Client protocol#

The Trino client protocol is a HTTP-based protocol that allows clients to submit SQL queries and receive results.

The protocol is a sequence of REST API calls to the coordinator of the Trino cluster. Following is a high-level overview:

  1. Client submits SQL query text to the coordinator of the Trino cluster.

  2. The coordinator starts processing the query.

  3. The coordinator returns a result set and a URI nextUri on the coordinator.

  4. The client receives the result set and initiates another request for more data from the URI nextUri.

  5. The coordinator continues processing the query and returns further data with a new URI.
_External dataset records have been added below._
Relaxed structures: Ta4C3P

In Ta4C3P, every C atom was replaced by B, Si or Ge. Each began in the structure of Ta4C3P, and the atoms and the lattice relaxed within its symmetry.

Ta4C3P (R-3m), relaxed in optPBE-vdW (VASP):
{"group": "R-3m", "cell": {"a": 3.219, "c": 33.728}, "sites": [["C", "3a", 0, 0, 0], ["C", "6c", 0, 0, 0.2567], ["P", "3b", 0, 0, 0.5], ["Ta", "6c", 0, 0, 0.1114], ["Ta", "6c", 0, 0, 0.3729]]}

Ta4B3P (R-3m), relaxed in PBEsol (our DFT code):
{"group": "R-3m", "cell": {"a": 3.304, "c": 32.648}, "sites": [["B", "3a", 0, 0, 0], ["B", "6c", 0, 0, 0.2546], ["P", "3b", 0, 0, 0.5], ["Ta", "6c", 0, 0, 0.1146], ["Ta", "6c", 0, 0, 0.3718]]}

Ta4B3P (R-3m), relaxed in optPBE-vdW (VASP):
{"group": "R-3m", "cell": {"a": 3.346, "c": 33.064}, "sites": [["B", "3a", 0, 0, 0], ["B", "6c", 0, 0, 0.2545], ["P", "3b", 0, 0, 0.5], ["Ta", "6c", 0, 0, 0.1142], ["Ta", "6c", 0, 0, 0.3716]]}

Ta4B3P (R-3m), relaxed in HSE06 (our DFT code):
{"group": "R-3m", "cell": {"a": 3.318, "c": 32.746}, "sites": [["B", "3a", 0, 0, 0], ["B", "6c", 0, 0, 0.2544], ["P", "3b", 0, 0, 0.5], ["Ta", "6c", 0, 0, 0.1142], ["Ta", "6c", 0, 0, 0.3716]]}

Ta4Si3P (R-3m), unstable to distortion according to a learned potential, relaxed in PBEsol (our DFT code):
{"group": "R-3m", "cell": {"a": 3.589, "c": 35.355}, "sites": [["P", "3b", 0, 0, 0.5], ["Si", "3a", 0, 0, 0], ["Si", "6c", 0, 0, 0.2495], ["Ta", "6c", 0, 0, 0.1298], ["Ta", "6c", 0, 0, 0.3729]]}

Ta4Si3P (R-3m), unstable to distortion according to a learned potential, relaxed in optPBE-vdW (VASP):
{"group": "R-3m", "cell": {"a": 3.641, "c": 35.792}, "sites": [["P", "3b", 0, 0, 0.5], ["Si", "3a", 0, 0, 0], ["Si", "6c", 0, 0, 0.2495], ["Ta", "6c", 0, 0, 0.1296], ["Ta", "6c", 0, 0, 0.3729]]}

Ta4Si3P (R-3m), unstable to distortion according to a learned potential, relaxed in HSE06 (our DFT code):
{"group": "R-3m", "cell": {"a": 3.598, "c": 35.462}, "sites": [["P", "3b", 0, 0, 0.5], ["Si", "3a", 0, 0, 0], ["Si", "6c", 0, 0, 0.2495], ["Ta", "6c", 0, 0, 0.1298], ["Ta", "6c", 0, 0, 0.3727]]}

Ta4Ge3P (R-3m), unstable to distortion according to a learned potential, relaxed in PBEsol (our DFT code):
{"group": "R-3m", "cell": {"a": 3.626, "c": 36.082}, "sites": [["Ge", "3a", 0, 0, 0], ["Ge", "6c", 0, 0, 0.2485], ["P", "3b", 0, 0, 0.5], ["Ta", "6c", 0, 0, 0.1317], ["Ta", "6c", 0, 0, 0.3734]]}

Ta4Ge3P (R-3m), unstable to distortion according to a learned potential, relaxed in optPBE-vdW (VASP):
{"group": "R-3m", "cell": {"a": 3.683, "c": 36.526}, "sites": [["Ge", "3a", 0, 0, 0], ["Ge", "6c", 0, 0, 0.2486], ["P", "3b", 0, 0, 0.5], ["Ta", "6c", 0, 0, 0.1317], ["Ta", "6c", 0, 0, 0.3733]]}

Ta4Ge3P (R-3m), unstable to distortion according to a learned potential, relaxed in HSE06 (our DFT code):
{"group": "R-3m", "cell": {"a": 3.642, "c": 36.116}, "sites": [["Ge", "3a", 0, 0, 0], ["Ge", "6c", 0, 0, 0.2486], ["P", "3b", 0, 0, 0.5], ["Ta", "6c", 0, 0, 0.1317], ["Ta", "6c", 0, 0, 0.3732]]}

Ta4B3P (R-3m), held on the lattice of Ta4C3P, relaxed in r2SCAN (our DFT code):
{"group": "R-3m", "cell": {"a": 3.199, "c": 33.399}, "sites": [["B", "3a", 0, 0, 0], ["B", "6c", 0, 0, 0.2547], ["P", "3b", 0, 0, 0.5], ["Ta", "6c", 0, 0, 0.1147], ["Ta", "6c", 0, 0, 0.3718]]}

Ta4B3P (R-3m), held on the lattice of Ta4C3P, relaxed in PBEsol (our DFT code):
{"group": "R-3m", "cell": {"a": 3.173, "c": 33.423}, "sites": [["B", "3a", 0, 0, 0], ["B", "6c", 0, 0, 0.255], ["P", "3b", 0, 0, 0.5], ["Ta", "6c", 0, 0, 0.1149], ["Ta", "6c", 0, 0, 0.372]]}

Ta4B3P (R-3m), held on the lattice of Ta4C3P, relaxed in optPBE-vdW (VASP):
{"group": "R-3m", "cell": {"a": 3.219, "c": 33.728}, "sites": [["B", "3a", 0, 0, 0], ["B", "6c", 0, 0, 0.2549], ["P", "3b", 0, 0, 0.5], ["Ta", "6c", 0, 0, 0.1145], ["Ta", "6c", 0, 0, 0.3718]]}

Ta4B3P (R-3m), held on the lattice of Ta4C3P, relaxed in HSE06 (our DFT code):
{"group": "R-3m", "cell": {"a": 3.188, "c": 33.326}, "sites": [["B", "3a", 0, 0, 0], ["B", "6c", 0, 0, 0.2548], ["P", "3b", 0, 0, 0.5], ["Ta", "6c", 0, 0, 0.1145], ["Ta", "6c", 0, 0, 0.3717]]}

Relaxed surfaces of CuAl2 (I4/mcm)

Miller indices refer to the conventional cell with roughly a = 6.0 Å, c = 4.8 Å. A slab's termination, or an adsorbate's site, needn't be the most stable one. Unless it was free, the lattice is the bulk crystal's, which may come from another functional.

A (110) slab (16 Al and 8 Cu atoms), relaxed in PBEsol with the first 12 atoms held:
24
Lattice="4.8256 0 0 2.4128 4.2393 0 0 0 29.7468" pbc="T T F"
Al 2.413 0.769 11.309
Al 2.413 3.47 11.309
Al 4.826 2.12 12.66
Cu 1.206 0 13.429
Cu 3.619 0 13.429
Al 2.413 2.12 14.198
Al 4.826 0.769 15.549
Al 4.826 3.47 15.549
Al 2.413 2.12 16.899
Cu 1.206 0 17.668
Cu 3.619 0 17.668
Al 4.826 2.12 18.438
Al 4.826 0.749 7.056
Al 4.826 3.49 7.056
Al 2.413 2.12 8.341
Cu 1.206 0 9.208
Cu 3.619 0 9.208
Al 4.826 2.12 9.936
Al 2.413 0.752 19.771
Al 2.413 3.488 19.771
Al 4.826 2.12 21.18
Cu 1.206 0 21.879
Cu 3.619 0 21.879
Al 2.413 2.12 22.406

A (211) slab (20 Al and 10 Cu atoms), relaxed in PBEsol:
30
Lattice="4.8778 0 0 1.2974 7.5859 0 0 0 24.6866" pbc="T T F"
Cu 2.066 6.742 7.213
Al 4.592 3.314 7.547
Al 1.856 1.303 7.726
Al 4.463 6.26 7.681
Al 2.096 4.454 7.96
Cu 4.314 0.893 8.191
Cu 3.107 2.608 9.435
Al 1.971 6.75 9.684
Al 4.35 4.804 9.993
Al 0.66 2.205 10.114
Al 3.05 0.256 10.362
Cu 1.92 4.372 10.57
Cu 5.59 6.082 11.781
Al 3.149 2.613 11.987
Al 0.642 0.667 12.289
Al 3.147 5.658 12.398
Al 0.64 3.713 12.7
Cu 3.076 0.244 12.905
Cu 1.868 1.953 14.117
Al 5.616 6.07 14.325
Al 3.129 4.121 14.573
Al 4.316 1.521 14.694
Al 3.115 7.162 15.003
Cu 0.681 3.717 15.252
Cu 4.352 5.433 16.495
Al 1.692 1.872 16.726
Al 4.203 0.065 17.006
Al 1.932 5.023 16.961
Al 4.075 3.012 17.14
Cu 3.019 7.17 17.473

A (101) slab (16 Al and 8 Cu atoms), relaxed in PBEsol:
24
Lattice="4.8778 0 0 1.1935 4.7296 0 0 0 27.9792" pbc="T T F"
Al 3.09 0.075 7.176
Cu 0.685 0.458 7.437
Al 1.873 2.675 7.777
Al 4.256 2.054 8.938
Cu 5.498 4.245 9.343
Al 1.847 0.176 9.685
Al 1.843 2.609 10.844
Cu 4.286 3.298 11.194
Al 4.355 0.783 11.528
Al 1.828 0.203 12.703
Cu 3.089 2.402 13.064
Al 5.53 3.089 13.397
Al 4.33 0.791 14.583
Cu 1.893 1.478 14.915
Al 3.154 3.678 15.276
Al 5.505 3.098 16.451
Cu 0.696 0.583 16.785
Al 3.139 1.272 17.135
Al 3.134 3.705 18.295
Cu 5.555 4.365 18.637
Al 0.725 1.826 19.041
Al 3.108 1.205 20.202
Cu 4.297 3.422 20.542
Al 1.892 3.806 20.803

A (321) slab (28 Al and 14 Cu atoms), relaxed in PBEsol with the first 15 atoms held:
42
Lattice="4.8778 0 0 -1.0895 11.3093 0 0 0 25.0019" pbc="T T F"
Al 4.209 0.442 10.715
Cu 1.894 6.449 10.858
Al 3.14 8.682 10.93
Al -0.545 6.161 11.571
Cu 0.701 8.393 11.644
Al 4.353 3.091 11.786
Al 1.822 4.33 12.287
Cu -0.493 10.337 12.43
Al 1.842 1.26 12.502
Al 1.946 10.049 13.143
Cu 4.281 0.972 13.216
Al 1.966 6.979 13.358
Al -0.565 8.218 13.859
Cu 3.088 2.916 14.002
Al 4.333 5.148 14.075
Al 0.789 2.87 7.295
Al 3.165 4.087 7.567
Al 3.031 0.898 7.926
Cu 0.833 9.996 7.863
Al 3.234 9.631 8.388
Cu 0.606 0.632 8.453
Al 3.204 6.629 8.627
Al 0.728 7.888 9.065
Cu 4.267 2.555 9.344
Al 0.641 4.89 9.292
Al 1.816 2.323 10.042
Cu 3.094 4.507 10.113
Al 0.756 10.53 10.259
Al 0.648 2.63 14.676
Cu 1.902 4.876 14.754
Al -0.49 10.855 14.926
Al 2.983 0.798 15.37
Cu 0.706 6.801 15.616
Al 1.943 8.967 15.726
Al 3.177 6.505 16.207
Cu -0.526 8.753 16.348
Al 2.963 3.418 16.567
Al 0.486 4.595 16.8
Cu 3.123 10.727 17.124
Al 0.498 1.732 17.26
Al 0.672 10.555 17.557
Cu 2.929 1.356 17.787

A (321) slab (56 Al and 28 Cu atoms), relaxed in PBEsol:
84
Lattice="4.8778 0 0 -2.1791 22.6186 0 0 0 25.9306" pbc="T T F"
Cu -1.405 21.634 7.228
Al 1.941 1.138 7.429
Al 1.026 21.264 7.773
Cu 4.367 0.968 7.868
Al 2.086 7.177 8.256
Al 1.101 18.358 8.273
Al -1.383 19.553 8.421
Al -0.397 8.368 8.499
Cu 3.123 2.966 8.614
Al 4.292 5.216 8.835
Cu 2.153 14.217 8.823
Al 3.252 16.423 8.888
Al 0.662 2.767 9.21
Al -0.329 13.841 9.333
Cu 1.89 4.943 9.376
Cu 0.827 16.132 9.431
Al -0.363 10.886 9.547
Al -1.467 22.193 9.628
Al 3.1 0.852 10.048
Al 2.041 12.12 10.017
Al 1.939 9.158 10.244
Cu 0.679 6.831 10.305
Cu -0.376 18.078 10.272
Al 0.873 20.345 10.339
Al 3.11 6.571 10.998
Cu -0.486 8.77 11.042
Al 2.053 17.835 11.029
Cu -1.558 20.058 10.988
Al 3.125 3.488 11.104
Al 2.067 14.754 11.234
Al 0.615 4.684 11.635
Al -0.446 15.971 11.674
Al 0.647 1.679 11.778
Cu 3.22 10.716 11.787
Cu 2.121 22.027 11.78
Al -0.433 12.932 11.9
Cu 3.088 1.364 12.509
Al 0.769 10.434 12.489
Al -0.332 21.76 12.46
Cu 2.008 12.63 12.58
Al -0.324 18.641 12.744
Al 0.777 7.33 12.751
Al 3.115 8.577 13.18
Al 2.037 19.885 13.186
Cu 1.885 3.278 13.35
Al 3.123 5.474 13.442
Cu 0.804 14.543 13.421
Al 2.045 16.766 13.471
Al 4.325 2.976 14.03
Cu 0.672 5.191 14.143
Al 3.245 14.228 14.153
Cu -0.408 16.499 14.15
Al 3.277 11.223 14.296
Al 2.159 22.555 14.257
Al 1.825 1.153 14.697
Al 0.767 12.419 14.827
Cu -0.5 7.137 14.888
Al 0.782 9.336 14.933
Cu -1.607 18.468 14.942
Al -0.34 20.691 14.901
Cu 3.213 9.076 15.625
Al 0.84 18.181 15.592
Al 1.953 6.749 15.687
Cu 2.089 20.448 15.658
Al 1.851 3.787 15.913
Al 0.792 15.056 15.883
Al 3.18 16.333 16.302
Al 4.255 5.021 16.384
Cu 0.886 22.394 16.499
Al 4.221 2.067 16.598
Cu 2.002 10.965 16.554
Al 3.23 13.141 16.721
Al -1.539 22.103 17.042
Cu 1.739 1.69 17.108
Al -0.4 10.691 17.095
Cu 0.769 12.941 17.317
Al -0.588 7.539 17.432
Al -1.781 18.973 17.509
Al 1.806 8.73 17.675
Al 0.612 20.168 17.658
Cu -0.475 14.939 18.062
Al 0.687 17.262 18.157
Al 1.951 14.769 18.502
Cu 3.118 16.892 18.702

  6. The client and coordinator continue with steps 4. and 5. until all result set data is returned to the client or the client stops requesting more data.

The client protocol supports two modes. Configure the spooling protocol for optimal throughput for your clients.

Spooling protocol#

The spooling protocol uses an object storage location to store the data for retrieval by the client. The coordinator and all workers can write result set data to the storage in parallel. The coordinator only provides the URLs to all the individual data segments on the object storage to the cluster. The spooling protocol also allows compression of the data.

Data on the object storage is automatically removed after download by the client.

The spooling protocol has the following characteristics, compared to the direct protocol.

  • Provides higher throughput for data transfer, specifically for queries that return more data.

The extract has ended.